The coupling half 5 for hydrocarbons on each Christmas tree 2 is complementary to a coupling half 8 which preferably is removably arranged in one of the side walls 36 of the housing, and each coupling half 7 is complementary to a coupling half 9 which is also preferably removably arranged in the same side wall. The coupling halves 8 and 9 are positioned correspondingly to the coupling halves 5 and 7 for exact locking together.
A hydrocarbon pipe 17 is led from the coupling 8 inside the housing 10 to the top plate 33 of the coupling part 12 where it is connected to another coupling half 34 which is removably arranged in the top plate 33. The pipe 16 from the annulus is likewise led to the top plate 33 and is connected to another coupling half 35. All pipe bends for the pipe 17 extend in arc 1 of relatively large curvature so that tools and the like may be transported through the pipes to the desired location in the well. All pipes are suitably supported inside the housing and preferably in such a way that each pipe can be removed quickly from the housing for replacement.

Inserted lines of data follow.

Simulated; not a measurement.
{"formula": "BaScBi", "space_group": "I4/mmm", "property": "optical response and colour of a metal", "method": {"name": "r²SCAN+rVV10", "program": "dft", "known_error": "In our tests on 21 metals, its reflectance near 633 nm missed the measured one by 4 percentage points in the median, but by 19 to 28 in copper, TiN and AuAl₂, and in an earlier test by 38 in VN."}, "notes": ["The spectrum is that of independent particles, without local fields or spin–orbit coupling. The free electrons' damping isn't calculated, but taken as 0.1 eV. The transitions between bands are smeared by 0.1 eV, and their lifetimes, which would smooth peaks and dips, are left out.", "A reflectance is a flat surface's at normal incidence, and the colour is that of its mirror reflection in daylight. They and ε are means over polarisations. The film is free-standing and has that mean ε, and the sunlight is AM1.5G. The sphere is far smaller than the wavelength, and a value for a range is a mean over photon energy. The dip is the lowest clear local minimum from 390 to 750 nm, and its place is only rough.", "These are the figures of the magnetic order that is given, and can change much with that order. The plasma energy and colour can be far off if the moments are false.", "The lowest plasmon is taken as the first energy at which ε₁ rises through zero with an ε₂ under 2, or under 5 if that zero is sharp. The strongest peak of energy loss can lie far higher. Over 8 eV ε₁ often grazes zero, so the plasmon can be many eV wide, and another zero could have counted. Its energy hasn't been tested against measurement.", "The remaining notes are on the crystal's structure and ground state.", "r²SCAN+rVV10 can give a metal moments that are too large, or that the real one lacks, and can choose the wrong order."], "structure": {"cell": {"a": 4.798, "c": 17.804}, "sites": [["Ba", "4e", 0, 0, 0.1732], ["Sc", "4c", 0, 0.5, 0], ["Bi", "4e", 0, 0, 0.3848]], "relaxed_in": "r²SCAN+rVV10", "starting_structure": "a calculated one from the Alexandria database"}, "values": {"unscreened_plasma_energy_of_free_electrons_eV": 1.66, "least_unscreened_plasma_energy_over_polarisations_eV": 0.7, "polarisation_of_plasmon_and_onset": "across c", "lowest_plasmon_eV": 10.66, "interband_onset_eV": null, "reflectance_percent": {"450 nm": 37, "550 nm": 38, "633 nm": 37, "650 nm": 35}, "permittivity_at_633_nm": {"ε1": 12, "ε2": 8.6}, "dip_in_reflectance": {"wavelength_nm": 740, "reflectance_percent": 30}, "interband_ε2": {"0.5 eV": 18, "0.75 eV": 14, "1 eV": 9.6, "1.25 eV": 8.0, "1.5 eV": 6.9, "2 eV": 9.6, "3 eV": 11, "5 eV": 8.7}, "colour_CIELAB": {"L*": 68, "a*": -1, "b*": 1, "C*": 1}, "sunlight_absorbed_by_an_opaque_piece_percent": 64, "daylight_through_a_10_nm_film_percent": 37, "width_of_hyperbolic_range_eV": 0.0, "absorption_of_a_small_sphere_in_water_um2_per_um3": {"400 to 700 nm": 12, "700 to 1350 nm": 6.1}, "mean_interband_ε2_from_800_to_2500_nm": 11}, "ground_state": {"method": "r²SCAN+rVV10", "program": "dft", "energy_above_hull_meV_per_atom": 53, "magnetic_order": "ferromagnetic"}, "notes_on_the_results": {"notes": ["The free electrons' plasma energy is 1.66 eV (2.0 across c and 0.7 along c). The plasmon is given for light polarised across c, where the crystal conducts best. That polarisation's ε₁ first rises through zero at 0.53 eV, but with an ε₂ of 18 that is too damped to count as a plasmon. The lowest zero that is sharp, or has little loss, is the plasmon at 10.66 eV.", "Up to 8 eV, the mean ε₂ of the transitions between bands has a local peak of 11 at 2.4 eV. For light polarised across c, the ε₂ of the transitions between bands is already over 1 at 0.3 eV, the lowest energy that is looked at, so no onset is given. A clear window, in which it stays under 1 just above the plasmon, is looked for only where the plasmon lies under 5 eV.", "Between 0.5 and 5 eV, a small sphere of it in water absorbs with its most prominent peak at 1.24 eV, where its cross-section for each volume is 7.1 μm² per μm³ and ε is 5.3 + 7.7i for the polarisation that absorbs most. By 5 eV that cross-section has risen further, to 57. The sphere's plasmon needs ε₁ near −3.5 and a small ε₂.", "From 4.33 eV to 4.82 eV, ε₁ is negative for one polarisation and positive for another, and that is the widest of several such stretches. But to count as hyperbolic it has to be larger in size than ε₂ in both, and no such range is 0.05 eV wide. Within that stretch it comes nearest at 4.72 eV, where ε is 0.50 + 8.3i across c and −1.1 + 8.8i along c."]}, "run_times": {"this_property": ["r²SCAN+rVV10 single point with independent-particle optics (6 atoms, 512 k-points, 113 bands, k·p interpolation between the k-points, spin-polarised): 39 s on 16 vCPUs (AMD EPYC)."]}}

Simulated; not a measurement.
{"formula": "Ra3Mg2Sb4", "space_group": "C2/m", "property": "optical response and colour of a metal", "method": {"name": "r²SCAN+rVV10", "program": "dft", "known_error": "In our tests on 21 metals, its reflectance near 633 nm missed the measured one by 4 percentage points in the median, but by 19 to 28 in copper, TiN and AuAl₂, and in an earlier test by 38 in VN."}, "notes": ["The spectrum is that of independent particles, without local fields or spin–orbit coupling. The free electrons' damping isn't calculated, but taken as 0.1 eV. The transitions between bands are smeared by 0.1 eV, and their lifetimes, which would smooth peaks and dips, are left out.", "A reflectance is a flat surface's at normal incidence, and the colour is that of its mirror reflection in daylight. They and ε are means over polarisations. The film is free-standing and has that mean ε, and the sunlight is AM1.5G. The sphere is far smaller than the wavelength, and a value for a range is a mean over photon energy.", "The remaining notes are on the crystal's structure and ground state.", "Nearly all the compounds of Ra from which the hull is built are copies of like elements' compounds, so a missing competing phase is likelier than usual."], "caution": "Some of these results are doubtful; see the notes after them.", "values": {"unscreened_plasma_energy_of_free_electrons_eV": null, "polarisation_of_plasmon_and_onset": "none, as they are those of the mean ε", "lowest_plasmon_eV": null, "interband_onset_eV": 1.05, "reflectance_percent": {"450 nm": 40, "550 nm": 36, "633 nm": 34, "650 nm": 34}, "permittivity_at_633_nm": {"ε1": 13, "ε2": 4.1}, "interband_ε2": {"0.5 eV": 0.88, "0.75 eV": 0.77, "1 eV": 0.94, "1.25 eV": 1.2, "1.5 eV": 1.9, "2 eV": 4.3, "3 eV": 13, "5 eV": 8.0}, "colour_CIELAB": {"L*": 67, "a*": -1, "b*": -5, "C*": 5}, "sunlight_absorbed_by_an_opaque_piece_percent": 67, "daylight_through_a_10_nm_film_percent": 44, "width_of_hyperbolic_range_eV": 0.0, "absorption_of_a_small_sphere_in_water_um2_per_um3": {"400 to 700 nm": 6.5, "700 to 1350 nm": 1.0}, "mean_interband_ε2_from_800_to_2500_nm": 1.1}, "structure": {"cell": {"a": 18.527, "b": 4.926, "c": 7.964, "beta": 112.61}, "sites": [["Ra", "2a", 0, 0, 0], ["Ra", "4i", 0.1409, 0, 0.5704], ["Mg", "4i", 0.3231, 0, 0.0269], ["Sb", "4i", 0.2072, 0, 0.184], ["Sb", "4i", 0.4867, 0, 0.3112]], "relaxed_in": "r²SCAN+rVV10", "starting_structure": "a guess, made by putting other elements into another crystal's structure, with its cell estimated from like compounds, by learned potentials and a fit to DFT's volumes"}, "ground_state": {"method": "r²SCAN+rVV10", "program": "dft", "energy_above_hull_meV_per_atom": 0, "magnetic_order": "none"}, "notes_on_the_results": {"notes": ["In this method it is a semimetal, whose few free carriers depend on how the Fermi level is smeared. Their plasma energy comes out about 0.8 eV (1.0 along c, 0.8 along b and 0.2 perpendicular to the bc plane), which is too rough to count as a value, and the plasmon gets none either.", "Up to 8 eV, the mean ε₂ of the transitions between bands has a local peak of 17 at 3.6 eV. It first reaches 1 at 1.05 eV.", "At 633 nm, depending on the polarisation, the reflectance runs from 30 to 36%, a contrast of 5 points by the unrounded values.", "The absorption of a small sphere of it in water has no strong, clear peak between 0.5 and 5 eV, but rises to 65 μm² per μm³ by 5 eV. The sphere's plasmon needs ε₁ near −3.5 and a small ε₂.", "From 3.69 eV to 4.58 eV, ε₁ is negative for one polarisation and positive for another. But to count as hyperbolic it has to be larger in size than ε₂ in both, and no such range is 0.05 eV wide. Within that stretch it comes nearest at 3.91 eV, where ε is −3.2 + 16i at 37° from c and 2.5 + 12i at 14° from a.", "The remaining notes are on the crystal's structure and ground state.", "The ground state's bands, in r²SCAN+rVV10, touch or overlap only slightly, and that functional can close a real gap."]}, "run_times": {"this_property": ["r²SCAN+rVV10 single point with independent-particle optics (9 atoms, 200 k-points, 104 empty bands, k·p interpolation between the k-points): 30 min on 16 vCPUs (Intel Xeon)."]}}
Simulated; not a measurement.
{"formula": "K2MgBr3F", "space_group": "Immm", "property": "relaxed structure and formation energy", "method": {"name": "r²SCAN+rVV10", "program": "dft"}, "notes": ["A learned potential took the relaxation's first steps, and DFT finished it. No distortion of lower symmetry was looked for, except any that an order of spins or orbitals brings, so the crystal may be unstable against one.", "The hull is built from a list of measured and predicted phases of these elements, in the same method. Most of those were relaxed by a learned potential and then loosely by DFT, which in a few left the potential's cell as it was.", "A label such as Br1 counts that element's sites, in the structure's order.", "The formation energy is relative to bcc K, hcp Mg, solid Br₂ and F₂ molecules.", "Our list of phases has no other structure of this formula, so none was compared.", "The gap of a halide in r²SCAN+rVV10 is typically 25 to 35% too narrow, by our tests."], "structure": {"cell": {"a": 3.942, "b": 5.336, "c": 17.113}, "sites": [["K", "4i", 0, 0, 0.3496], ["Mg", "2a", 0, 0, 0], ["Br", "2d", 0.5, 0, 0.5], ["Br", "4i", 0, 0, 0.1604], ["F", "2b", 0, 0.5, 0.5]], "relaxed_in": "r²SCAN+rVV10", "before_relaxation": {"source": "a calculated one from the Alexandria database", "space_group": "Immm", "cell": {"a": 4.029, "b": 5.448, "c": 17.472}, "sites": [["K", "4i", 0, 0, 0.3499], ["Mg", "2a", 0, 0, 0], ["Br", "2d", 0.5, 0, 0.5], ["Br", "4i", 0, 0, 0.1589], ["F", "2b", 0, 0.5, 0.5]]}}, "values": {"formation_energy_eV_per_atom": -2.275, "energy_above_hull_meV_per_atom": 59, "cohesive_energy_eV_per_atom": 3.56, "band_gap_eV": 4.76, "gap_is_direct": true, "least_direct_gap_eV": 4.76, "density_g_per_cm3": 3.33, "volume_Å3_per_atom": 25.71, "magnetic_order": "none", "dimensions_of_bonding": 3, "is_polar": false, "nearest_neighbours_Å": {"Mg–F": 1.97, "Mg–Br": 2.67, "K–Br": 3.24}, "neighbours": {"K": "7 Br (3 at 3.24 and 4 at 3.32 Å)", "Mg": "2 F at 1.97 Å (180° apart) and 4 Br (2 at 2.67 and 2 at 2.74 Å) [MgF₂Br₄ octahedron]", "Br1": "2 Mg at 2.67 Å (180° apart) and 4 K at 3.24 Å", "Br2": "1 Mg at 2.74 Å and 5 K (1 at 3.24 and 4 at 3.32 Å)", "F": "2 Mg at 1.97 Å (180° apart)"}, "shortest_distances_of_other_pairs_Å": {"K–F": 3.71, "K–K": 3.94, "Mg–Mg": 3.94}, "lowest_mixture_of_other_formulas": [{"formula": "KBr", "space_group": "Fm-3m", "share_of_atoms": 0.429, "formation_energy_eV_per_atom": -1.979, "structure_is_from": "the Materials Project"}, {"formula": "KMgBr3", "space_group": "Pnma", "share_of_atoms": 0.357, "formation_energy_eV_per_atom": -1.839, "structure_is_from": "Alexandria"}, {"formula": "MgF2", "space_group": "P4_2/mnm", "share_of_atoms": 0.214, "formation_energy_eV_per_atom": -3.872, "structure_is_from": "the Materials Project"}], "energy_above_that_mixture_meV_per_atom": 59}, "notes_on_the_results": {"notes": ["Through its 4 Br and 2 F, Mg shares corners with 4 Mg (Mg–F/Br–Mg 180°). That count leaves out K.", "No moments survive from a start with parallel spins.", "The band gap is direct, at Γ."], "on_the_method": {"known_error": "On compounds with a large volume per atom in our tests, it missed measured formation enthalpies by 0.06 eV per atom and volumes by 1.7% on average. Its competing phases and elements may have used any of our builds. Put on one zero, their energies agreed within 0.13 meV per atom in nine of ten, but about one magnetic run in fifty ended in another state."}}, "run_times": {"relaxation_and_ground_state": ["The learned potential PET-MAD, first guess at the structure, which DFT may not use (7 atoms): 11 s on 4 vCPUs (AMD EPYC).", "r²SCAN+rVV10 single point, 2 runs (7 atoms): 14 s (64 k-points, spin-polarised) and 16 s (240 k-points) on 4 vCPUs (Intel Xeon).", "r²SCAN+rVV10 relaxation (7 atoms, 64 k-points, 5 steps): 11 s on 4 vCPUs (Intel Xeon).", "r²SCAN+rVV10 single point with band energies, 2 runs (7 atoms, 64 k-points): 6 s (bands at 4 k-points) and 15 s (bands at 78 k-points) on 4 vCPUs (Intel Xeon).", "Together these used 4.9 vCPU-minutes."]}}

Hydraulic pipes 18 are preferably run together from the couplings 9 to the top section 29 of the coupling part 12 where they are connected with respective coupling halves 35, which are preferably common for annulus pipes, hydraulic pipes and cables. Likewise, cables for the respective couplings 9 are run together to the couplings 35.
The top plate 33 of the coupling part 12 thus comprises couplings for all pipes and cables and these couplings co-operate with corresponding couplings arranged in complementary arrangement in a coupling part on the riser 37.
The upper section of the junction housing is formed like an upside-down (inverted) tray 38 which is in permanently open communication with the inside of the housing so that any leaking hydrocarbons can rise to a top part of the tray in the form of an oil sump 39 wherein a hydrocarbon detector is arranged for signalling to the platform when leakages occur. The tray 38 extends out over the side walls 36 of the housing so that any leakage from the couplings are led through openings 41 to the oil sump. A remotely controlled ventilation valve 40 is arranged in the top section of the oil sump for ventilating the drip tray during the lowering operation. If oil leakage detection is not required, to simplify the device the tray 38 may be omitted, such that the housing is open at the top as indicated in FIG. 6, thus utilizing only a framework 42.